What you are asked to do
From the listing below, reproduce word for word the part that opens with the line containing "Y4Ag4Se3STe4; Pm; -;" and closes with the line containing "tetragonal VMo2SiN2; No."; reproduce nothing else.

Given entries

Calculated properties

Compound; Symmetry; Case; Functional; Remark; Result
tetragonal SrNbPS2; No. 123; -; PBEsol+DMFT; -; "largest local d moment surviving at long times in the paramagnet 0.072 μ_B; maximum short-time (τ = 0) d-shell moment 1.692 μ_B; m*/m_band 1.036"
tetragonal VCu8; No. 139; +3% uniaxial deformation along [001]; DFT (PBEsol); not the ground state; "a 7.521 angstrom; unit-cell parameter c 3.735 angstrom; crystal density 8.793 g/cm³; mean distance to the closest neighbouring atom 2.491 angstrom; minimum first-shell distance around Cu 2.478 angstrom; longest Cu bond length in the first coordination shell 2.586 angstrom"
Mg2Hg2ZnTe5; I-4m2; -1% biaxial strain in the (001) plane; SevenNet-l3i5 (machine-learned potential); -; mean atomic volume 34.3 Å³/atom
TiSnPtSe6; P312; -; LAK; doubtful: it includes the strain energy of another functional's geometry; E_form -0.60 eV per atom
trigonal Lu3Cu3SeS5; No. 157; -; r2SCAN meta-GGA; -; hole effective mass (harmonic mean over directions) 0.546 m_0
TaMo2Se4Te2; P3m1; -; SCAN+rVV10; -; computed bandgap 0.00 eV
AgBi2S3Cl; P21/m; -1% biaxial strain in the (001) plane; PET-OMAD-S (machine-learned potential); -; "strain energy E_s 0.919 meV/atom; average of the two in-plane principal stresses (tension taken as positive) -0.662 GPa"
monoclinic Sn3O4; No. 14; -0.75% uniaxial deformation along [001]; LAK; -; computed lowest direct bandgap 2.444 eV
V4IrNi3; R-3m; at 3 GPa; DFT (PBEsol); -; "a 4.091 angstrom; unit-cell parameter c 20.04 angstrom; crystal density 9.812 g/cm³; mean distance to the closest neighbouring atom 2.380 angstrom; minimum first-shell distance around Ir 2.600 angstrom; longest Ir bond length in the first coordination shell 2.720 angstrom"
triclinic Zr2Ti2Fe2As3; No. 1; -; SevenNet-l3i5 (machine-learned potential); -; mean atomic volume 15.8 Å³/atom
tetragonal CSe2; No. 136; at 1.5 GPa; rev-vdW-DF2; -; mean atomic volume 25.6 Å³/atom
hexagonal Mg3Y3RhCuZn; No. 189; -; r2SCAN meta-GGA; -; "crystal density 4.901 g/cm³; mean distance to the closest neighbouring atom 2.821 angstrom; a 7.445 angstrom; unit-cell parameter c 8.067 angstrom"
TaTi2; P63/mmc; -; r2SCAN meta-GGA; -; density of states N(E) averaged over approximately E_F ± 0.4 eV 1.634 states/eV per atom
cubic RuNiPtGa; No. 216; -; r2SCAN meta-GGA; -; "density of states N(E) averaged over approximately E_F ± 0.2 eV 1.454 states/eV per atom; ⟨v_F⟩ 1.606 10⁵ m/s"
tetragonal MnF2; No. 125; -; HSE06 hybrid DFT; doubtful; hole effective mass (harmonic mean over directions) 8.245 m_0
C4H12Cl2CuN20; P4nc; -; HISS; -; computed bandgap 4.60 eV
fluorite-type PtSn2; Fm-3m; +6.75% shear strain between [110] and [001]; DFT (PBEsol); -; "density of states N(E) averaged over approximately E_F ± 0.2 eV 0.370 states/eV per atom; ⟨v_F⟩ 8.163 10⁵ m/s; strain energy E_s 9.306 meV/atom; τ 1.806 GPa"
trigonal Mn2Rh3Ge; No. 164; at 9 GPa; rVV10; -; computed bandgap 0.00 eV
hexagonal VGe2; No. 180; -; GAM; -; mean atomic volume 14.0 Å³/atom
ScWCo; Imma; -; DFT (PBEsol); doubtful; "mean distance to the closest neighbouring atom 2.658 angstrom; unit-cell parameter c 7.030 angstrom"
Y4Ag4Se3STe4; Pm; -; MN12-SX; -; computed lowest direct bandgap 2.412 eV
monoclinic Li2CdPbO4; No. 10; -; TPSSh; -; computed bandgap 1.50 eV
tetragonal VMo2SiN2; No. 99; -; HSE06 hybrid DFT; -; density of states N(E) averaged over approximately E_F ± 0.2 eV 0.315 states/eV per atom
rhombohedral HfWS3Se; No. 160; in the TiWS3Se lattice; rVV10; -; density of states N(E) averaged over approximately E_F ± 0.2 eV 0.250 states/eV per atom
...
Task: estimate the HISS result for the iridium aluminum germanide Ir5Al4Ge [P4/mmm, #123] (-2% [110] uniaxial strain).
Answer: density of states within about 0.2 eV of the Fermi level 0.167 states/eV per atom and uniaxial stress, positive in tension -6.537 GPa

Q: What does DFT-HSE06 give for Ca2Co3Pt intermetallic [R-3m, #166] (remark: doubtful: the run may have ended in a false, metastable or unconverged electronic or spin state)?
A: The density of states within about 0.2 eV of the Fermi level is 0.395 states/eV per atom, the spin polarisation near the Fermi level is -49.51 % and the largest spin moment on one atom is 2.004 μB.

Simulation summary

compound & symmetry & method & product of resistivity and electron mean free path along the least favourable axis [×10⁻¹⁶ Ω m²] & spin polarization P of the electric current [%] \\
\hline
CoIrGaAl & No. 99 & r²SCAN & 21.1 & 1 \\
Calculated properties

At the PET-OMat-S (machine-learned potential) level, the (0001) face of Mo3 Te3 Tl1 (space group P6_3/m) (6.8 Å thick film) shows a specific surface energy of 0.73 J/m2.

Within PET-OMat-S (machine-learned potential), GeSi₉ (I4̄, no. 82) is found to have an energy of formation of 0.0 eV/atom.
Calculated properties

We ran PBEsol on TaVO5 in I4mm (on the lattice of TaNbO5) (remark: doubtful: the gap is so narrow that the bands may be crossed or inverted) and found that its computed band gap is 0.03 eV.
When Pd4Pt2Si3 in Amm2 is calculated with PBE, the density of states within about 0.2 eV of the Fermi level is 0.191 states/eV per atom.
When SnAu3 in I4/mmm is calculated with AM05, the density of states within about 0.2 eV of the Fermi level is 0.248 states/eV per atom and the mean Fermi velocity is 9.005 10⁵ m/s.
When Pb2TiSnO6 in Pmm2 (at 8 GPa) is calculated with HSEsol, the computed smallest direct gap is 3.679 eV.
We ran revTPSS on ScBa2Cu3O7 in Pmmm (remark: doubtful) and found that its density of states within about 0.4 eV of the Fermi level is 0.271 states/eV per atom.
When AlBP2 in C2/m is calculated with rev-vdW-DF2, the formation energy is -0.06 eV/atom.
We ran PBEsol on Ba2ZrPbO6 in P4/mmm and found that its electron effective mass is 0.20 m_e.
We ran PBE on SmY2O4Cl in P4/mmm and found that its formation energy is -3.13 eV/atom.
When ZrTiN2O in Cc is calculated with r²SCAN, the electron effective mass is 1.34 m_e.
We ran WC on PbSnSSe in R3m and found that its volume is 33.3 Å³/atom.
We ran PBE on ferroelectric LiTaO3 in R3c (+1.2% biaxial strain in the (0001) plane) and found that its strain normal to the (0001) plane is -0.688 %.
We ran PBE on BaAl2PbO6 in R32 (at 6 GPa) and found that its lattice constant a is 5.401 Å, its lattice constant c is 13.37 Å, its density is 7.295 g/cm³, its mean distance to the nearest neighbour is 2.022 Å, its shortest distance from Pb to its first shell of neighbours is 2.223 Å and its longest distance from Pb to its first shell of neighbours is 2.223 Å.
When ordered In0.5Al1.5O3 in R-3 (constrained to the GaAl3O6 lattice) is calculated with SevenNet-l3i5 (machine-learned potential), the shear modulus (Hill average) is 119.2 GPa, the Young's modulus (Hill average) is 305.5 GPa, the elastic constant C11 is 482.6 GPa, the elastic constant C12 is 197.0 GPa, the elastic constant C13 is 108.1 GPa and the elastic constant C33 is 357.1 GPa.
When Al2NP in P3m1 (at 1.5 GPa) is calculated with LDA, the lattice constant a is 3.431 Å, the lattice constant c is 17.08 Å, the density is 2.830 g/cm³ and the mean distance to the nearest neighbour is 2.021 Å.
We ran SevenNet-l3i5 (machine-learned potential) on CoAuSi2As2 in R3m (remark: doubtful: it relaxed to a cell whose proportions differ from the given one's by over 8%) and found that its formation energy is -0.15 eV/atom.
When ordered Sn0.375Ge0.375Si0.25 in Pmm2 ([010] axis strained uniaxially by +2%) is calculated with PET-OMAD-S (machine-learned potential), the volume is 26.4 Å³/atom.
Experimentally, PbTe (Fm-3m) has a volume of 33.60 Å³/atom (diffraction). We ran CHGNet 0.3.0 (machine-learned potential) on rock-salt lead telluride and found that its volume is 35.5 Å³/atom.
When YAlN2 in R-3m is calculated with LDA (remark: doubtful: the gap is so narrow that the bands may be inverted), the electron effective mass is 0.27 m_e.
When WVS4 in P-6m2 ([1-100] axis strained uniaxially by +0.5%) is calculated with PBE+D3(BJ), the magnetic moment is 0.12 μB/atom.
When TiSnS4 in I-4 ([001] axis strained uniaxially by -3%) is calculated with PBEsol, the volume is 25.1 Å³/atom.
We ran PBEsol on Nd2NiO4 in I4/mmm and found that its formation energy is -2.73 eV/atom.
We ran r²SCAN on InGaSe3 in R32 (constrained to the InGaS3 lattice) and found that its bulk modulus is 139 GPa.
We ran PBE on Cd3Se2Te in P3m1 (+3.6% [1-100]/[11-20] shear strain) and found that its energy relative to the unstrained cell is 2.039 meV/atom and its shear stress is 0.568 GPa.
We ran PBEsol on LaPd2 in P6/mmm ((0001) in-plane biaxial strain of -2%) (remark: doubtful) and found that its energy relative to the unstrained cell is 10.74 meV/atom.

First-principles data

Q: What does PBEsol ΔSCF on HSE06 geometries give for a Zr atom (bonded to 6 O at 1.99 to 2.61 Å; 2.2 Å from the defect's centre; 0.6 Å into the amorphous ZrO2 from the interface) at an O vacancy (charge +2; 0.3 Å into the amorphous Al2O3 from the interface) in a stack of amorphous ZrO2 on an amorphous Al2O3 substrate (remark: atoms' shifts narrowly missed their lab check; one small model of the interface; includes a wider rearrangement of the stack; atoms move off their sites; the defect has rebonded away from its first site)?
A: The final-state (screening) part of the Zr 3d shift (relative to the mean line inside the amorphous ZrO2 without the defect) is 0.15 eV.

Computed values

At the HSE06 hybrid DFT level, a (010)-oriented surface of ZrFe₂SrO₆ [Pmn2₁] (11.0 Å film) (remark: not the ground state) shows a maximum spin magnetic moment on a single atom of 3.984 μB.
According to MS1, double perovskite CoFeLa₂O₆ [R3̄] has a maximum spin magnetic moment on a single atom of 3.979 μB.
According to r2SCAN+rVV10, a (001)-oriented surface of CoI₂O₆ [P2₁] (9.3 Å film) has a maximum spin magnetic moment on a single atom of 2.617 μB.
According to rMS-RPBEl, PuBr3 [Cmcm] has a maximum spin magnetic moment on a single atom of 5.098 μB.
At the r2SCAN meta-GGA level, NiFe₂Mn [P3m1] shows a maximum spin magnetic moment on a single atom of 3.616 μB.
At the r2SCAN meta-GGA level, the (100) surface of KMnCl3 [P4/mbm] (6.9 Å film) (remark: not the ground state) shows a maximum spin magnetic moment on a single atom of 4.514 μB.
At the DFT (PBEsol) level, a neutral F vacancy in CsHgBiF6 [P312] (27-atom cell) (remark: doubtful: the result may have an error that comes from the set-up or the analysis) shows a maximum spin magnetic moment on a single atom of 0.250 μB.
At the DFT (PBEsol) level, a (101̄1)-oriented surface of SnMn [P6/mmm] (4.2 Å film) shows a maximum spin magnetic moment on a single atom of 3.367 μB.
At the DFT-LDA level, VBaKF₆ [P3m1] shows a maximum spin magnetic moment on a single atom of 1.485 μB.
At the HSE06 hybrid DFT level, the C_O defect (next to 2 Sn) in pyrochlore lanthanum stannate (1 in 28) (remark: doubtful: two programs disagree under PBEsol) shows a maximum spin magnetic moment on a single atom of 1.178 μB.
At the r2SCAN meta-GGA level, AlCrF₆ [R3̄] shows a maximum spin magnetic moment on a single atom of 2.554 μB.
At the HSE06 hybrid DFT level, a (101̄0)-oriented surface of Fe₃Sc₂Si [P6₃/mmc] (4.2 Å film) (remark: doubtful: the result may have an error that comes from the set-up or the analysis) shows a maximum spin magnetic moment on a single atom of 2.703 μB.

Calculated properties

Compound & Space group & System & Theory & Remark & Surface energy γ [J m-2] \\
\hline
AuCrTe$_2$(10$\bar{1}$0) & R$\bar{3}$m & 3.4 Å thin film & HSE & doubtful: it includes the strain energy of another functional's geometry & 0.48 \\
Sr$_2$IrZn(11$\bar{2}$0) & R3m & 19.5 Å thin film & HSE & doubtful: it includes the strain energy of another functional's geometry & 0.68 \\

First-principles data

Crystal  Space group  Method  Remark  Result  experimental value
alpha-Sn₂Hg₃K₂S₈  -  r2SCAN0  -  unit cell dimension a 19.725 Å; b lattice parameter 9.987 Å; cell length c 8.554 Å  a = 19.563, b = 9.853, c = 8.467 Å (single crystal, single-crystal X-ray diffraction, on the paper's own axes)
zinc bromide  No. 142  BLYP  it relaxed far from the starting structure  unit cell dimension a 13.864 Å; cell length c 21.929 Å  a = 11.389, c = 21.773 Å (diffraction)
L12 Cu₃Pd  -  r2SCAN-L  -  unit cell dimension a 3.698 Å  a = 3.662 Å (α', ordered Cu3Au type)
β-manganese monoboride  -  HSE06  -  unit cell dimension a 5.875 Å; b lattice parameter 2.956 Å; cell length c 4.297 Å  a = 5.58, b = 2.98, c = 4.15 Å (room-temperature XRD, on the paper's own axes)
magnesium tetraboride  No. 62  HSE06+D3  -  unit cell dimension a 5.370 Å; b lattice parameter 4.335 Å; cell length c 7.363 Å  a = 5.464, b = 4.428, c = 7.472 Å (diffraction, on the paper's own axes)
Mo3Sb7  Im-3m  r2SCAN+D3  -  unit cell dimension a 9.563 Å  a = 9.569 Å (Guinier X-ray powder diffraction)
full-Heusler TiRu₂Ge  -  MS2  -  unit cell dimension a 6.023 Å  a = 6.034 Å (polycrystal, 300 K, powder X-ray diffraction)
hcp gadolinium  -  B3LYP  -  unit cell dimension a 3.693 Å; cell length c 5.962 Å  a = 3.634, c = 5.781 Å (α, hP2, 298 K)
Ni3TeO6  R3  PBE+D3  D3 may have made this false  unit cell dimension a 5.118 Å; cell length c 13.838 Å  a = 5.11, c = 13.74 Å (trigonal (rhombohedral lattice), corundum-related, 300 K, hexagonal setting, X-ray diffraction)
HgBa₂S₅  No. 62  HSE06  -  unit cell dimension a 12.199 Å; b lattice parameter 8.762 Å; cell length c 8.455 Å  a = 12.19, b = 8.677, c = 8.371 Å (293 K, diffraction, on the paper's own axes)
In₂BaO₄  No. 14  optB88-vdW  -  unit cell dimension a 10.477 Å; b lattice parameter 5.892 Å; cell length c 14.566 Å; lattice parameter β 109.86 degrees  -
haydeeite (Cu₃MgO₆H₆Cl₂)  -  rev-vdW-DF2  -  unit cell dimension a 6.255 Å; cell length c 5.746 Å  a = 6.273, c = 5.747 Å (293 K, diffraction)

Finished task
Y4Ag4Se3STe4; Pm; -; MN12-SX; -; computed lowest direct bandgap 2.412 eV
monoclinic Li2CdPbO4; No. 10; -; TPSSh; -; computed bandgap 1.50 eV
tetragonal VMo2SiN2; No. 99; -; HSE06 hybrid DFT; -; density of states N(E) averaged over approximately E_F ± 0.2 eV 0.315 states/eV per atom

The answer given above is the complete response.